The Tel Aviv District Court ruled that the work on Yeshivat Beit Medrash Elyon in Bnei Brak will continue. Justice Yehudis Stuffman rejected the petition filed to halt the work and ruled, “I believed that the petition should be rejected out of hand because of the significant delay in submitting it”.
When the work began, a resident of the city, who lives in an apartment located 100 meters northeast of the plot in question, arrived at the municipality to find out the legal source for the work, where she was told that a permit had been issued under the law. The neighbor then petitioned the court against the Ministry of the Interior, the District Planning and Building Committee, the Bnei Brak Local Committee and the Supreme Beit Midrash, demanding that the work on the lot be halted, seeking to prevent the yeshiva from moving in next door.

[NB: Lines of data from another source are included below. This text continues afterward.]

Zn 6.821 1.911 3.57
O 3.554 4.628 3.592
O 11.076 2.986 3.661
Zn 6.425 7.783 3.703
Zn 3.657 2.365 3.785
Ga 5.401 4.852 3.768
O 8.67 1.641 3.879
O 8.316 7.021 3.979
Ga 9.302 3.369 4.116
O 2.549 12.005 4.1
Ga 10.092 7.359 4.347
O 6.392 0.109 4.39
Zn 0.501 3.009 4.407
O 5.584 3.129 4.363
Zn 0.455 8.322 4.487
Zn 2.261 5.72 4.566
O 10.166 11.965 4.583
O 6.534 9.373 4.828
O 0.216 10.153 4.792
O 5.949 6.099 5.008
Zn 8.336 12.352 5.035
O 3.219 9.071 5.236
Ga 10.937 10.567 5.338
O 10.29 5.868 5.388
O 9.983 8.913 5.404
O 8.3 3.855 5.505
Ga 2.205 0.559 5.582
O 0.615 1.462 5.57
O 3.758 1.606 5.639
O 1.096 4.488 5.627
In 7.991 5.865 5.851
Zn 5.343 0.336 5.997
Zn 8.116 9.321 5.996
Zn 4.939 9.51 5.955
Zn 5.002 3.04 6.281
O 2.872 6.345 6.307
O 0.268 7.692 6.348
Zn 4.779 6.332 6.525
In 11.862 5.607 6.736
O 8.363 11.221 6.674
In 2.261 8.253 6.875
O 6.296 1.806 7.119
O 7.813 7.633 7.067
O 5.239 11.118 7.083
Zn 12.282 2.071 7.205
Zn 7.966 2.956 7.174
Ga 2.354 4.677 7.206
Zn 11.04 8.539 7.234
O 11.246 10.509 7.196
O 4.298 4.463 7.353
O 4.884 8.076 7.396
O 2.195 12.315 7.359
O 11.391 3.697 7.815
O 7.441 4.906 7.767
Zn 0.617 11.152 7.758
Zn 9.977 12.064 7.879
O 9.255 1.709 7.972
O 1.778 2.995 8.111
O 10.592 6.809 8.054
Zn 7.026 11.072 8.07
O 1.108 5.641 8.22
Ga 6.469 7.98 8.322
O 2.067 9.76 8.296
Zn 3.776 11.263 8.335
O 11.933 0.456 8.374
Ga 2.497 1.398 8.559
Zn 8.864 5.971 8.689
O 4.176 0.922 8.88
Ga 5.873 1.497 8.921
Zn 5.715 4.663 8.908
Ga 10.141 2.833 9.106
O 7.168 9.441 9.16
In 0.415 4.2 9.507
O 9.287 11.301 9.536
O 5.984 6.695 9.584
O 6.682 12.34 9.611
Zn 11.536 7.219 9.685
O 6.318 3.005 9.774
O 9.405 4.383 9.803
O 11.145 9.038 9.834
Zn 2.677 9.293 10.125
In 9.034 9.259 10.13
O 1.747 0.789 10.153
Ga 12.29 0.841 10.175
O 11.639 2.564 10.225
O 4.091 10.775 10.268
O 8.786 7.089 10.401
Ga 8.432 0.165 10.513
O 4.359 4.894 10.459
O 2.803 7.447 10.548
Zn 7.876 3.42 10.747
Ga 4.441 6.719 10.667
O 9.081 1.836 10.835
O 11.972 5.825 10.825
Zn 11.899 10.278 11.024
O 1.644 4.249 11.201
Ga 5.809 11.371 11.168
O 11.516 12.109 11.344
Zn 7.109 6.633 11.353
O 1.567 10.191 11.505
In 2.839 12.044 11.499
In 9.895 5.533 11.61
Zn 1.535 6.364 11.638
Ga 3.406 4.099 11.75
O 4.82 0.34 11.973
O 7.572 11.892 11.99
O 7.784 4.883 12.054
O 5.384 7.184 12.221
O 9.173 9.504 12.177
O 6.087 9.83 12.176
Zn 10.566 1.994 12.262

O 2.388 7.742 9.871
O 5.699 1.399 9.956
O 8.612 2.051 10.13
Zn 5.725 10.241 10.109
O 10.434 7.161 10.263
O 1.181 10.994 10.268
O 7.53 7.096 10.444
Zn 5.521 7.29 10.411
In 2.862 9.629 10.719
Ga 8.568 0.389 10.896
In 2.155 1.723 10.978
Ga 8.445 3.697 11.14
Ga 1.083 7.285 11.055
Zn 3.468 5.13 11.228
O 4.779 8.858 11.265
Ga 5.413 2.492 11.402
O 6.616 3.914 11.362
Zn 0.425 4.414 11.398
Zn 10.806 10.013 11.43
O 7.161 10.413 11.421
O 3.712 3.208 11.518
O 3.497 0.341 11.825
Zn 8.986 6.963 11.752
O 9.624 4.963 11.859
O 4.941 6.151 11.956
O 1.708 5.793 12.053
O 1.202 8.828 12.053
O 0.737 2.676 12.179
O 9.796 0.428 12.251
O 9.403 8.655 12.667
Zn 6.474 5.32 12.778
O 8.462 2.658 12.899
Zn 4.741 7.854 12.994
O 5.638 1.648 13.14
Zn 7.747 9.578 13.051
Ga 10.194 2.01 13.162
Al 4.13 0.549 13.428
O 8 6.245 13.619
Zn 0.016 8.599 13.701
Zn 9.671 5.308 13.809
O 3.011 7.546 13.879
Al 2.007 6.086 14.021
Ga 7.114 2.441 14.12
Zn 1.588 2.701 14.149
Zn 4.313 3.28 14.054
O 6.337 8.328 14.117
O 2.726 4.443 14.228
O 0.224 6.685 14.236
O 3.204 1.674 14.312
O 6.186 4.09 14.338
O 4.229 9.995 14.334
O 10.524 3.747 14.395
O 0.214 1.28 14.454
O 7.205 10.645 14.617
O 1.242 9.642 14.839
Al 2.86 8.935 14.941
Al 7.57 7.321 14.979
Al 5.783 9.77 15.261
Al 0.372 0.011 15.568
O 7.798 1.901 15.766
O 9.04 7.835 15.847
Al 8.131 0.193 15.977
O 4.348 5.708 16.006
O 1.828 6.022 15.993
O 9.715 10.431 15.957
Al 10.752 3.778 16.114
Al 2.963 4.445 16.144
Al 5.892 4.785 16.058
Al 0.19 6.718 16.062
O 4.586 3.261 16.152
O 6.832 6.377 16.247
O 1.49 3.268 16.262
O 5.314 0.167 16.555
O 10.098 5.426 16.588
O 3.188 8.43 16.588
O 6.356 8.906 16.706
O 7.386 4.158 16.983
Al 9.729 8.974 16.969
O 0.9 0.533 17.083
Al 4.825 1.793 17.096
O 0.331 8.203 17.069
O 9.846 2.863 17.245
Al 3.5 6.504 17.398
Al 1.606 2.006 17.532
Al 7.95 2.539 17.527
Al 8.524 5.393 17.525
O 7.729 0.026 17.723
Al 6.411 7.471 17.804
Al 1.924 8.667 17.826
O 3.276 1.546 17.936
O 3.065 4.735 17.93
Al 6.071 10.257 17.978
O 6.153 2.335 18.199
O 5.012 6.568 18.435
O 7.771 6.616 18.58
O 2.412 7.207 18.622
O 9.468 9.436 18.667
O 2.219 10.042 18.844
O 1.083 2.947 18.93
O 8.768 1.911 19.102
Al 10.182 3.084 19.098
O 9.157 4.585 19.081
O 5.975 8.832 19.083
Al 8.928 0.147 19.236
O 5.077 0.141 19.328
Al 3.319 0.358 19.25
Al 2.497 4.191 19.482
Al 5.73 3.095 19.714
O 6.44 4.691 20.049
O 3.929 3.103 20.099
O 1.118 5.306 20.06
Al 8.175 5.628 20.145
Al 5.176 5.929 20.073
O 0.72 8.418 20.144
Al 9.994 8.504 20.057
O 10.665 0.26 20.257
Al 2.008 6.969 20.328
Al 1.172 10.151 20.417
O 9.346 6.987 20.466
O 3.552 5.58 20.63
Al 5.023 8.644 20.564
O 7.742 10.804 20.553
O 2.432 0.434 20.79
Al 6.092 0.342 20.86
O 10.507 3.043 20.941
O 3.294 8.339 20.977
O 5.897 2.068 21.146
O 5.837 7.156 21.183
Al 0.549 4.376 21.413
O 9.512 9.188 21.64
Al 10.727 1.439 21.658
O 5.283 9.982 21.661
Al 4.246 2.627 21.838
O 2.162 3.769 22.036
O 8.351 5.554 22.018
O 1.814 6.646 22.139
Al 9.019 7.3 22.185
Al 8.393 10.481 22.221
O 0.941 10.067 22.36
O 9.217 1.129 22.508
Al 3.265 5.337 22.5
Al 2.333 0.322 22.58
Al 2.956 8.07 22.747
O 3.946 1.147 22.768
O 4.694 4.088 22.794
O 1.046 1.617 22.931
O 6.822 0.318 22.994
O 10.771 4.821 22.958
O 7.616 7.947 22.988
Al 5.957 7.223 23.07
O 4.193 6.828 23.157
Al 8.942 4.582 23.326
O 10.421 7.496 23.281
O 7.533 3.385 23.375
Al 10.605 9.312 23.372
Al 5.049 10.559 23.382
Al 7.881 1.668 23.525
O 3.242 9.845 23.487
Al 0.803 6.358 23.66
Al 1.621 3.267 23.761
O 8.953 9.948 23.892
Al 6.021 4.228 23.969
O 2.261 5.095 24.086
O 5.738 8.86 24.094
O 6.521 5.888 24.195
O 1.926 7.864 24.232
Al 7.691 8.883 24.542
O 3.003 2.739 24.737
Al 2.111 9.57 25.01
O 5.027 0.409 25.073
O 0.377 3.162 25.099
O 9.06 4.734 25.105
O 0.286 9.543 25.088
O 8.015 1.478 25.247
O 0.331 6.146 25.434
O 2.162 0.321 25.503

The local committee of Bnei Brak argued, represented by Attorney Ariel Junger of the office of Ron Gazit Rotenberg, that the plan was accepted and published lawfully, and therefore “there is no substance in the petitioner’s claim of serious harm to the rule of law.”
They also claimed that there was objective delay, economic damage due to a halt to construction and the demolition of the existing building. “On the other hand, the neighbor argued that” the claim of delay should not be accepted because it did not know of the intention to establish a yeshiva on the plot of land.”
After many hearings in the appeals committees and the various courts, the District Court, sitting as the Court for Administrative Affairs, decided to reject the petition.